A few days ago I mentioned this surprising turn of events with the about-to-be-released memoir of former Israeli Ambassador Michael Oren. Now there’s some more information. And Good Lord it does not put Oren in a good light. Not at all.
It’s a sharp piece of reporting by Larry Cohler-Esses in The Forward. The gist is this. The New York Times comes in for a lot of criticism from Oren as the example of par excellence of “Jewish-edited”/owned publications that are nonetheless reflexively hostile to Israel. That part in itself is not terribly surprising. The Times is an endless lightning rod for being either too friendly or too hostile to Israel. But Oren tells an almost unbelievable account of an exchange with Times Oped page editor Andrew Rosenthal, which is not very flattering to Rosenthal, to put it mildly. In the anecdote, Rosenthal is complacently indifferent to factual errors, has little concern for the difference between facts and opinion and acts in bad faith when Oren attempts to rebut falsehoods on his country’s behalf.
But Cohler-Esses talked to Rosenthal and the story just seems made up – something between complete fabrication and extreme embellishment.
Now, what Cohler-Esses got was Rosenthal’s version of events. (Oren seems not to have responded.) Perhaps they remember it differently. Or maybe Rosenthal is the one playing fast and loose with what happened. But the real kicker in the story is Oren’s characterization of what was said in a Times oped by Palestinian Authority President Mahmoud Abbas. It’s this oped that is the center of the story.

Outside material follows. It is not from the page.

formula & system & theory & remark & Bader effective charge of carbon in the ground state [e] & Bader charge on C in the core-hole state, including the charge of the hole [e] & Bader electrons gained by the adsorbate upon core-hole creation (overestimates the charge transfer) & spread of the C 1s initial-state shifts across like atoms (highest minus lowest) [eV] \\
\hline
SiO$_2$(101) (α-cristobalite, single SiOH: 4.9 nm⁻²) & C atom (in C6H17HfN2; bonded to 3 H and C; one of 2 alike) of the adsorbed product of the step O-Hf(NEtMe)3* + H2 → O-HfH(NEtMe)2* + HNEtMe (earlier: Hf(NEtMe)4 binds at O-H and loses NEtMe as HNEtMe), coverage 0.61 per nm² & r²SCAN on r²SCAN+rVV10 geometries & the product may have lower forms & 0.09 & -1.08 & 0.05 & 0.19 \\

If you read the published oped it simply does not say what Oren says it said. And with that, the whole story falls apart.

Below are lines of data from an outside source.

A phosphorus-for-oxygen substitution in alpha-Al2O3 (charge +1, atom: Al with 5 O at 1.74 to 2.28 Å and 1 P at 2.20 Å, 2.2 Å from the defect) was studied in r2SCAN, where its Bader charge of Al (ground state) equals 2.47 e and its change in the Bader charge of Al (from the perfect crystal) equals -0.04 e.
The gallium-vacancy pair (Ga_Al–V_N) in AlN (net charge -1 e) was studied in r2SCAN (remark: the vacancy's electrons may be shared out unevenly), where its Bader charge of Al (mean over 4 atoms 3.2 Å from the defect's centre) equals 2.41 e, its Bader charge of N (one atom 3.7 Å from the defect's centre) equals -2.42 e, its Bader charge of Al (one atom 3.9 Å from the defect's centre) equals 2.41 e, its Bader charge of Al (one atom 4.0 Å from the defect's centre) equals 2.41 e and its Bader charge of N (mean over 2 atoms 4.0 Å from the defect's centre) equals -2.45 e.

compound & symmetry & case & theory & theoretical widest DOS gap near the Fermi level E$_F$ [eV] & theoretical ε(lowest unoccupied) − ε(highest occupied) [eV] \\
\hline
AlB$_4$N$_5$ & I$\bar{4}$ & neutral $\mathrm{Al_{B}}$ defect, 30-atom supercell & DD-RSH-CAM & 5.938 & 5.938 \\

DFT results

With PBEsol, we obtain for alpha-Sr2CrO4 (I4/mmm) a magnetic moment of 0.3 μB/atom.
With r²SCAN, we obtain for Y₂MnCoO₆ (P6̄m2, hexagonal) (biaxially strained by -2% in the (112̄0) plane) (remark: not the ground state; doubtful: the cells may differ in a second way, such as a distortion that only some of them made, so their differences needn't come from the stated change) a magnetic moment of 0.6 μB/atom.
When Ni (Fm-3m) is measured, the saturation moment per atom is 0.6 μB (fcc). With SCAN, we obtain for Ni a magnetic moment of 0.7 μB/atom.
With PBE+U, we obtain for K₄Na₂Ni₂O₅ (P4₂/mnm, tetragonal) a magnetic moment of 0.0 μB/atom.
Calculations on Li₃CoAl₉Si₅ (P6̄2m, hexagonal) with PBE yield a magnetic moment of 0.0 μB/atom.
Calculations on TiFe₃O₆ (R3, rhombohedral) (biaxially strained by -1% in the (0001) plane) with LDA yield a magnetic moment of 0.4 μB/atom.
When Ni0.5Pt0.5 (alloy, Fm-3m) is measured, the saturation moment per atom is 0.22 μB (average moment per atom). With LDA, we obtain for L10 NiPt (P4/mmm) a magnetic moment of 0.5 μB/atom.
Calculations on FeTe (P4/nmm, tetragonal) (cell parameters taken from FeSe) with rev-vdW-DF2 yield a magnetic moment of 0.9 μB/atom.
With LDA, we obtain for ZrCrMnOs (I4̄m2, tetragonal) (remark: doubtful) a magnetic moment of 0.2 μB/atom.
With r²SCAN, we obtain for BiMn₅Co₂O₁₂ (C2/m, monoclinic) a magnetic moment of 1.2 μB/atom.
With PBE+U, we obtain for Na₂YMnF₇ (Imma, orthorhombic) a magnetic moment of 0.0 μB/atom.
With r²SCAN, we obtain for ordered FeNi₂Ge₀.₅Si₀.₅ (P4/mmm, tetragonal) a magnetic moment of 0.9 μB/atom.
With PBE, we obtain for a sheet of HfVSe2Te2 (-2% uniaxial strain along a shortest lattice vector) a magnetic moment of 0.2 μB/atom.
Calculations on ordered CsNiCl₁.₅I₁.₅ (Cm, monoclinic) (uniaxial strain ε = +1% along [001]) with PBE yield a magnetic moment of 0.4 μB/atom.
Calculations on CuMn₅O₈ (I4̄m2, tetragonal) with r²SCAN yield a magnetic moment of 1.4 μB/atom.
With HSE06, we obtain for HfTi2VO8 (Pmmm) a magnetic moment of 0.1 μB/atom.
Calculations on TlFeO3 (R-3c) (-2% biaxial strain in the (10-10) plane) with PBE yield a magnetic moment of 0.6 μB/atom.
Calculations on FeVO₄ (Cmmm, orthorhombic) with TPSS yield a magnetic moment of 0.2 μB/atom.
Calculations on Fe₅Mn₃ (Cmmm, orthorhombic) with PBE (remark: doubtful) yield a magnetic moment of 1.6 μB/atom.
With PBE+U, we obtain for GdAl₁₂Pb₁₆ (I4̄3m, cubic) a magnetic moment of 0.3 μB/atom.
With LDA, we obtain for Sr₂RuPbO₆ (I4/m, tetragonal) (cell parameters taken from Sr₂RuSnO₆) a magnetic moment of 0.2 μB/atom.
With r²SCAN, we obtain for NbCo₅O₈ (R3̄m, rhombohedral) a magnetic moment of 0.1 μB/atom.
With PBE, we obtain for V₃Pd₁₀Tl₉ (C2/m, monoclinic) a magnetic moment of 0.1 μB/atom.
Calculations on Mn4CrGaO7 (P63/mmc) with r²SCAN yield a magnetic moment of 0.0 μB/atom.
With vdW-DF-cx+U, we obtain for TiCrO₂Br₂ (Pmm2, orthorhombic) (cell parameters taken from TiCrO₂Cl₂) a magnetic moment of 0.7 μB/atom.
Experimentally, FeB (Pnma) has a saturation moment per atom of 0.56 μB (extrapolated to 0 K). Calculations on B27 FeB with PBE yield a magnetic moment of 0.6 μB/atom.
Calculations on WReS₄ (P6̄m2, hexagonal) (at p = 3 GPa) with PW91 yield a magnetic moment of 0.0 μB/atom.
With PW91, we obtain for FePd₆In (P4/mmm, tetragonal) a magnetic moment of 0.5 μB/atom.
With LDA, we obtain for NiCo₅Pd₂ (P3m1, trigonal) a magnetic moment of 1.1 μB/atom.
In the lab, MnFeCoGa (F-43m) shows a saturation moment per atom of 0.8 μB (5 K, SQUID magnetometry). Calculations on MnFeCoGa (F4̄3m, cubic) with optB88-vdW yield a magnetic moment of 0.8 μB/atom.
Calculations on WRe₃Se₂Te₆ (P3m1, trigonal) with rVV10 yield a magnetic moment of 0.1 μB/atom.
With r²SCAN, we obtain for Mn₃TeO₆ (R3̄, rhombohedral) a magnetic moment of 0.0 μB/atom.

I don’t think Rosenthal was making the other stuff up. But obviously I have no idea what went on between these two guys. So I have no way of knowing who’s portraying the interaction more accurately or honestly. This is why the OpEd is so key. It’s a public, published piece of writing. It says what it says. And it does not say what Oren says it does. If that’s wrong – and it is – most of his story falls apart and the rest loses all credibility.
Again, this doesn’t rest on Rosenthal’s say-so. It’s a published article. Read it. Oren is just wrong. I don’t want to steal Cohler-Esses. And in any case to get all the ins and outs of what I’m describing you need to read his piece. So do read it.
As for Oren, I still don’t know quite what to make of all this. You know I love skewering clowns. But Oren is no clown. Or as I told a player in this drama a couple days ago by email, if he is a clown I didn’t realize it until now. I really don’t know what was going on with him in this book. Barak Ravid captures the essence of it in this article “How Michael Oren Sold Out U.S.-Israel Ties to Sell a Few More Books.”
And on top of all that, a lot of it seems made up.